Wednesday, November 12, 2014

Motivation

I'm a bridesmaid in February and have been feeling a bit ashamed of putting on 35 lbs in a year and a bit. So I joined a Diet Bet. I exercised for one day so far and now I feel spent. I think I overdid it on day one.

Why do we feel this intense pressure to look a certain way? Why is it so hard to love our bodies? Why can't I keep up my motivation?

Monday, November 10, 2014

Perfect?

I feel like I've written about this before, but I need to do it again to remind myself.

No one is perfect. Especially not me. But I am trying to be better. I need to know as I binge eat mini chocolate bars sometimes, that we won't always eat the best. I need to know as I lay down on the couch just having woken up, that sometimes, we need lazy tired days. I need to know that I can't always hold my tongue and keep my temper in check. I am trying, but I cannot accomplish these things. And I need to be okay with that. The pressure placed on parents to be perfect these days is immense and overwhelming. We can't be perfect. And attempting perfection is the short way to anxiety street! At least for me.

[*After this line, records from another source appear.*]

Relaxed structures: Fm-3m MgS(100) on P42/ncm AuI(001)

5 cells of MgS(100) on 4 of AuI(001), with [031] along [100]; the film is strained by +4.5% and +4.5% in the plane and −2.2% along its normal. The learned potential PET-MAD placed the film on the substrate, for up to three pairs of terminations. DFT then relaxed up to 6 Å on each side of the interface, with the rest of the substrate held and the rest of the film rigid, and the same atoms of each slab alone.

The interface (24 Au, 24 I, 35 Mg and 35 S atoms), relaxed in r2SCAN+rVV10:
118
Lattice="8.5554 0 0 0 8.5554 0 0 0 50.4" pbc="T T F"
I 0 2.143 6.672
I 4.278 2.143 6.672
I 0 6.42 6.672
I 4.278 6.42 6.672
Au 1.066 1.072 8.836
Au 5.344 1.072 8.836
Au 3.212 3.21 8.838
Au 7.49 3.21 8.838
Au 1.066 5.349 8.836
Au 5.344 5.349 8.836
Au 3.212 7.488 8.838
Au 7.49 7.488 8.838
I 2.139 0 10.998
I 6.417 0 10.998
I 2.139 4.278 10.998
I 6.417 4.278 10.998
I 0 2.139 13.705
I 4.278 2.139 13.705
I 0 6.417 13.705
I 4.278 6.417 13.705
Au 3.208 1.069 15.851
Au 7.486 1.069 15.851
Au 1.069 3.208 15.851
Au 5.347 3.208 15.851
Au 3.208 5.347 15.851
Au 7.486 5.347 15.851
Au 1.069 7.486 15.851
Au 5.347 7.486 15.851
I 2.139 0 17.997
I 6.417 0 17.997
I 2.139 4.278 17.997
I 6.417 4.278 17.997
I 8.537 2.168 20.737
I 4.31 6.369 20.706
I 8.536 6.444 20.689
I 4.31 2.088 20.758
Au 1.086 1.029 22.827
Au 3.196 3.241 22.834
Au 1.071 5.348 22.813
Au 3.215 7.473 22.821
Au 5.38 1.023 22.911
Au 7.473 3.214 22.902
Au 5.363 5.348 22.893
Au 7.49 7.448 22.886
I 2.214 0.031 24.983
I 2.07 4.26 24.985
I 6.517 0.006 25.068
I 6.337 4.21 25.064
S 3.103 0.323 28.421
S 6.516 2.03 28.397
S 1.378 3.723 28.423
S 4.789 5.449 28.385
S 8.24 7.158 28.379
Mg 7.385 4.606 28.542
Mg 5.648 8.001 28.541
Mg 0.513 1.175 28.564
Mg 3.963 2.88 28.565
Mg 2.241 6.309 28.556
Mg 3.097 0.314 30.973
S 0.525 1.166 31.021
Mg 6.517 2.026 30.963
S 3.953 2.883 31.022
Mg 1.382 3.736 30.974
S 7.368 4.596 31.011
Mg 4.805 5.449 30.959
S 2.238 6.303 31.018
Mg 8.227 7.158 30.957
S 5.666 8.011 31.01
S 3.094 0.314 33.537
Mg 0.528 1.17 33.537
S 6.517 2.025 33.537
Mg 3.95 2.881 33.537
S 1.383 3.736 33.537
Mg 7.372 4.592 33.537
S 4.806 5.447 33.537
Mg 2.239 6.303 33.537
S 8.228 7.159 33.537
Mg 5.661 8.014 33.537
Mg 3.094 0.314 36.069
S 0.528 1.17 36.069
Mg 6.517 2.025 36.069
S 3.95 2.881 36.069
Mg 1.383 3.736 36.069
S 7.372 4.592 36.069
Mg 4.806 5.447 36.069
S 2.239 6.303 36.069
Mg 8.228 7.159 36.069
S 5.661 8.014 36.069
S 3.094 0.314 38.602
Mg 0.528 1.17 38.602
S 6.517 2.025 38.602
Mg 3.95 2.881 38.602
S 1.383 3.736 38.602
Mg 7.372 4.592 38.602
S 4.806 5.447 38.602
Mg 2.239 6.303 38.602
S 8.228 7.159 38.602
Mg 5.661 8.014 38.602
S 0.526 1.165 41.11
S 3.948 2.877 41.11
S 7.371 4.588 41.11
S 2.237 6.299 41.11
S 5.66 8.01 41.11
Mg 3.101 0.316 41.175
Mg 6.523 2.027 41.175
Mg 1.39 3.739 41.175
Mg 4.812 5.449 41.175
Mg 8.234 7.161 41.175
Mg 0.53 1.172 43.565
Mg 3.952 2.884 43.565
Mg 7.374 4.595 43.565
Mg 2.241 6.306 43.565
Mg 5.663 8.017 43.565
S 3.095 0.311 43.737
S 6.517 2.022 43.737
S 1.384 3.733 43.737
S 4.806 5.444 43.737
S 8.228 7.155 43.737

The strained slab of Fm-3m MgS(100) alone (35 Mg and 35 S atoms), relaxed in r2SCAN+rVV10:
70
Lattice="8.5554 0 0 0 8.5554 0 0 0 28.8" pbc="T T F"
S 3.095 0.311 6.732
S 6.517 2.023 6.732
S 1.384 3.734 6.732
S 4.806 5.445 6.732
S 8.228 7.156 6.732
Mg 0.528 1.171 6.905
Mg 3.95 2.882 6.905
Mg 7.372 4.593 6.905
Mg 2.239 6.304 6.905
Mg 5.661 8.015 6.905
Mg 3.096 0.314 9.294
Mg 6.518 2.025 9.294
Mg 1.385 3.736 9.294
Mg 4.807 5.447 9.294
Mg 8.229 7.158 9.294
S 0.528 1.167 9.359
S 3.95 2.878 9.359
S 7.372 4.59 9.359
S 2.239 6.301 9.359
S 5.662 8.012 9.359
S 3.095 0.316 11.868
Mg 0.529 1.171 11.868
S 6.517 2.026 11.868
Mg 3.951 2.882 11.868
S 1.384 3.738 11.868
Mg 7.373 4.593 11.868
S 4.806 5.449 11.868
Mg 2.24 6.304 11.868
S 8.229 7.16 11.868
Mg 5.662 8.015 11.868
Mg 3.095 0.316 14.4
S 0.529 1.171 14.4
Mg 6.517 2.026 14.4
S 3.951 2.882 14.4
Mg 1.384 3.738 14.4
S 7.373 4.593 14.4
Mg 4.806 5.449 14.4
S 2.24 6.304 14.4
Mg 8.229 7.16 14.4
S 5.662 8.015 14.4
S 3.095 0.316 16.932
Mg 0.529 1.171 16.932
S 6.517 2.026 16.932
Mg 3.951 2.882 16.932
S 1.384 3.738 16.932
Mg 7.373 4.593 16.932
S 4.806 5.449 16.932
Mg 2.24 6.304 16.932
S 8.229 7.16 16.932
Mg 5.662 8.015 16.932
S 0.527 1.167 19.441
S 3.949 2.878 19.441
S 7.371 4.589 19.441
S 2.238 6.3 19.441
S 5.66 8.011 19.441
Mg 3.102 0.318 19.506
Mg 6.524 2.029 19.506
Mg 1.39 3.74 19.506
Mg 4.813 5.451 19.506
Mg 8.235 7.162 19.506
Mg 0.531 1.174 21.895
Mg 3.953 2.885 21.895
Mg 7.375 4.596 21.895
Mg 2.242 6.307 21.895
Mg 5.664 8.018 21.895
S 3.095 0.312 22.068
S 6.518 2.023 22.068
S 1.384 3.734 22.068
S 4.807 5.445 22.068
S 8.229 7.156 22.068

I find myself stressed and anxious when I feel like I can't live up to the ideal. Our house isn't very clean, Z watches too much tv, we eat junk food, and we eat out more than we should. We leave dishes in the sink for days and there is always a mess on the couch. The counters are covered in detritus that seems to be forever unsortable.

Despite all of this, we have made great strides in keeping the house relatively in order. Now I just need to learn to forgive myself for never being able to attain perfection. My house will never be all the way clean. I will never spend the whole day doing pinterest crafts with my toddler. I will always make meals that are half healthy and half easy. But hopefully, I can learn to be okay with that.